Civil Service Commission of North Little Rock v. McDougal.

4-5488

129 S. W. 2d 589

Opinion delivered May 29, 1939.

*389 Laurence J. Berger and Floyd Terral, for appellant.

Bam, E. Montgomery, for appellee.

Griffin Smith, C. J.

In an appeal by J. 0. McDougal from an order of the Civil Service Commission of North Little Rock, the circuit court treated as a demurrer McDougal’s motion to dismiss charges preferred against him by the Commission. The charg’es resulted in Mc-Dougal’s dismissal from the position of chief of detectives and superintendent of the bureau of identification of the police department of the City of North Little Rock.- The motion, when so treated as a demurrer, was sustained, with the order that “. . . the charges against J. 0. McDougal are hereby dismissed. The court further orders that said J. O. McDougal be, and he hereby is, reinstated in the police department of the City of North Little Rock to the same rank, duties and compensation as when he was illegally suspended on the night of December 20, 1938.”

The question to be determined is, Was McDougal illegally suspended?

Act 28 of the Forty-Ninth General Assembly, approved February 13, 1933, is an act creating a board of civil service commissioners of cities of the first class having a police department and all cities having organized fire departments, “To have control, management and jurisdiction of the officers and employees of said fire and police departments in their respective cities.”

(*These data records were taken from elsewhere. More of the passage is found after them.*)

## Au5In5Sn2Bi3 in R3m
PBEsol results
bulk modulus K: 72 GPa

## HfH2S2 in C2/m
rev-vdW-DF2 results
bulk modulus K: 17 GPa

## LiTaCoAl in F-43m
PBEsol results
bulk modulus K: 164 GPa

## BaGdO2 in R-3m
PBEsol results
bulk modulus K: 108 GPa

## ThPbI2Br4 in Cc
MACE-MPA-0 (machine-learned potential) results
bulk modulus K: 11 GPa

## ordered Mg0.75Hg0.25Te0.5Se0.5 in Cmm2
WC results
bulk modulus K: 43 GPa

## NiAgAl2 in P4/mmm
MACE-MPA-0 (machine-learned potential) results
bulk modulus K: 109 GPa

## CuFeCoSn2 in Pmma
PBEsol results
bulk modulus K: 136 GPa

## NaGaSi in P63/mmc
SevenNet-0 (machine-learned potential) results
bulk modulus K: 31 GPa

## Ta4Nb5 in P-3m1
PBEsol results
bulk modulus K: 196 GPa

## MgZrSc5Sn in Amm2
r2SCAN results
bulk modulus K: 65 GPa

## CaPd2In7 in I4/mmm
PET-OMat-S (machine-learned potential) results
bulk modulus K: 54 GPa

## PdNiSi2 in P21/m
r2SCAN results
bulk modulus K: 173 GPa

## CrWCN in P3m1
PBEsol results
bulk modulus K: 380 GPa

## Hf3Pt2PdZnIn2 in Amm2
SevenNet-l3i5 (machine-learned potential) results
bulk modulus K: 135 GPa

## tetrapalladium sulfide in P-421c
PBEsol results
bulk modulus K: 180 GPa

## ordered In0.4Ga0.6As0.6Sb0.4 in Cm
PBEsol results
bulk modulus K: 55 GPa

## magnesium orthogermanate in P-3m1
HSE06 results
bulk modulus K: 118 GPa
lab value: Mg2GeO4 (phase not stated): bulk modulus = 179 GPa

## YAgSTe in P21
r2SCAN results
bulk modulus K: 56 GPa

## TaSiTe in P4/nmm
rVV10 results
bulk modulus K: 57 GPa

## Cd2Sn2P3Sb in C2
PET-MAD-S 1.6 (machine-learned potential) results
bulk modulus K: 55 GPa

## Mg2Ir3Sb in P-3m1
SevenNet-0 (machine-learned potential) results
bulk modulus K: 178 GPa

## ordered Mg0.5Hg0.5PbSSe in P2/m
r2SCAN results
bulk modulus K: 54 GPa

## LiMgLa2Au4Zn4 in C2/m
PBEsol results
bulk modulus K: 67 GPa

## Y2Ni6Al3Tl in C2/m
PET-OMat-S (machine-learned potential) results
bulk modulus K: 117 GPa

## YTaN2O in Pmc21
MACE-MPA-0 (machine-learned potential) results
bulk modulus K: 120 GPa

## Sr2Zn3InGe4 in P-4m2
PET-OMat-S (machine-learned potential) results
bulk modulus K: 50 GPa

## Sr6AlSb2 in P-62m
PET-OMat-S (machine-learned potential) results
bulk modulus K: 27 GPa

## InGaLu2O6 in C2/m
PBEsol results
bulk modulus K: 191 GPa

## ordered Hf0.5Zr1.5IrGa3 in R3m
PET-OMat-S (machine-learned potential) results
bulk modulus K: 140 GPa

## La2Al2Pb3Ge in P3m1
SevenNet-0 (machine-learned potential) results
bulk modulus K: 43 GPa

## TiNi2Si2 in P4/nmm
MACE-MPA-0 (machine-learned potential) results
bulk modulus K: 154 GPa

*390For the purpose of this opinion, the Board of Civil Service Commissioners will be referred to as the Commission.

The law’s requirement is that the City Council shall, by ordinance, name three citizens as commissioners, one of whom shall be selected by the Commission as secretary, and who shall “. . . report the evidence at all trials and shall act as clerk when the board shall constitute a trial court. ’ ’

Section 3 directs the Commission to “. . . prescribe, amend, and enforce rules and regulations governing the fire and police departments of their respective cities, and said rules and regulations shall have the same force and effect of law. They shall keep a record of its examinations and shall investigate the enforcement and effect of this act and the rules as provided herein. ’ ’

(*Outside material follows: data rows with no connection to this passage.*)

Computed values

PtPd4Cu4 [I4/mmm], (100) surface, 8.0 Å film by optPBE-vdW -> work function φ 5.05 eV
CrPd14Ag [P4/mmm] by HSEsol -> density of electronic states g(E) within roughly 0.4 eV on either side of the Fermi level 0.616 states/eV per atom, spin polarization around the Fermi energy -54.98 %, highest spin moment of any atom 3.524 Bohr magnetons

First-principles data

Compound  Symmetry  System  expt.  Functional  Remark  Result
CdPbSSe  Pmm2  -  -  PBEsol  doubtful  hole eff. mass (directional harmonic avg.) 0.706 mₑ
rutile TiO₂  -  shear strain of +1.5% between the [100] and [001] directions  unstrained TiO2 (anatase, I41/amd): hole mass 0.8 m_e  GFN1-xTB (tight binding)  -  hole eff. mass (directional harmonic avg.) 0.855 mₑ; total energy per atom referenced to zero strain 0.669 meV per atom; τ_shear 1.535 GPa
TaNbO5  P21/m  +0.8% biaxial strain in the (001) plane  -  PBEsol  -  hole eff. mass (directional harmonic avg.) 2.281 mₑ
wurtzite ZnO  P6₃mc  -  hole mass 0.59 m_e (wurtzite)  PBE  -  hole eff. mass (directional harmonic avg.) 0.406 mₑ
ScIn2GaO6  R3  -  -  RPBE  doubtful  hole eff. mass (directional harmonic avg.) 1.727 mₑ
vacancy-ordered double perovskite Cs₂SnCl₆  -  -  -  WC  doubtful  hole eff. mass (directional harmonic avg.) 1.876 mₑ
CsRbAgBiCl₆  F-43m  -  -  TPSS  -  hole eff. mass (directional harmonic avg.) 0.454 mₑ
cubic K₂TeBr₆  -  -  -  PBE  -  hole eff. mass (directional harmonic avg.) 1.724 mₑ
MgGeSn₄O₆  P4mm  -  -  r2SCAN+rVV10  -  hole eff. mass (directional harmonic avg.) 1.667 mₑ
InAlO₃  P6₃/mmc  -  -  PBEsol  -  hole eff. mass (directional harmonic avg.) 1.442 mₑ
WMoO₆  P2₁/m  under biaxial strain of +3% in the (001) plane  -  rev-vdW-DF2  -  hole eff. mass (directional harmonic avg.) 1.918 mₑ; mean biaxial stress (tension positive) 7.298 GPa
ScCl₃  -  2D form, with the lattice vectors of FeCl₃  -  r2SCAN  -  hole eff. mass (directional harmonic avg.) 0.780 mₑ
La₂Y₂N₃F₃  Pm  uniaxial strain ∥ [001]: -1.6%  -  PBE  -  hole eff. mass (directional harmonic avg.) 1.157 mₑ; total energy per atom referenced to zero strain 1.427 meV per atom; uniaxial stress (tension positive) -1.552 GPa
Zr2Sn2S7Se  P3m1  at 0.5 GPa  -  r2SCAN+rVV10  -  hole eff. mass (directional harmonic avg.) 0.335 mₑ
HfZr₂TiO₈  P-42m  -  -  PBEsol  doubtful  hole eff. mass (directional harmonic avg.) 2.281 mₑ
ScAlO3  R32  -  -  LDA  doubtful  hole eff. mass (directional harmonic avg.) 1.800 mₑ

The act sets out twelve specific rules which shall be adopted, and allows for promulgation of others not inconsistent with the act.

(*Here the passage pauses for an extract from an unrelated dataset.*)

Computed values

* adsorbed CH3 on the (110) surface of molybdenum, 1.12 nm² cell: RPBE//rev-vdW-DF2 (remark: a forced packing, past saturation) average E_ads at 11.6 adsorbates/nm², negative for exothermic adsorption -1.02 eV
* NO adlayer/ε-TaN(10-11) (N-terminated), 1.12 nm² cell: optB88-vdW//rev-vdW-DF2 (remark: not checked against measurements; the surface itself rearranges; at best metastable in rev-vdW-DF2) average E_ads at 6.3 adsorbates/nm², negative for exothermic adsorption -3.02 eV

Mandatory Rule No. 7 provides for a period of probation not to exceed six months “. . . before any appointment or promotion is complete, during which period the probationer may be discharged, in casé of an appointment, or reduced, in case of promotion, by the chief of police or of the fire department.”

Mandatory Rule No. 10 provides for suspension . . for not longer than thirty days, and for leave of absence.”

By Mandatory Rule No. 11 the Commission shall provide “For discharge or reduction in rank or compensation after promotion or appointment is complete, only after the person to be discharged, or reduced, has been presented with the reasons for such discharge or reduction, in writing. The person so discharged or reduced shall have the right within ten days from the date of notice or discharge or reduction to reply in writing, and should said person deny the truth of such reasons upon which such discharge or reduction is predicated and shall demand a trial, said Commission shall grant a trial *391as provided herein. The reason and the reply shall constitute a part of the trial and shall be filed with the record. ’ ’

Section 4 provides that “All employees in any fire or police department affected by this act shall be governed by rules and regulations set out by the chief of their respective police or fire departments after such rules and regulations have been adopted by the governing bodies of their respective municipalities.”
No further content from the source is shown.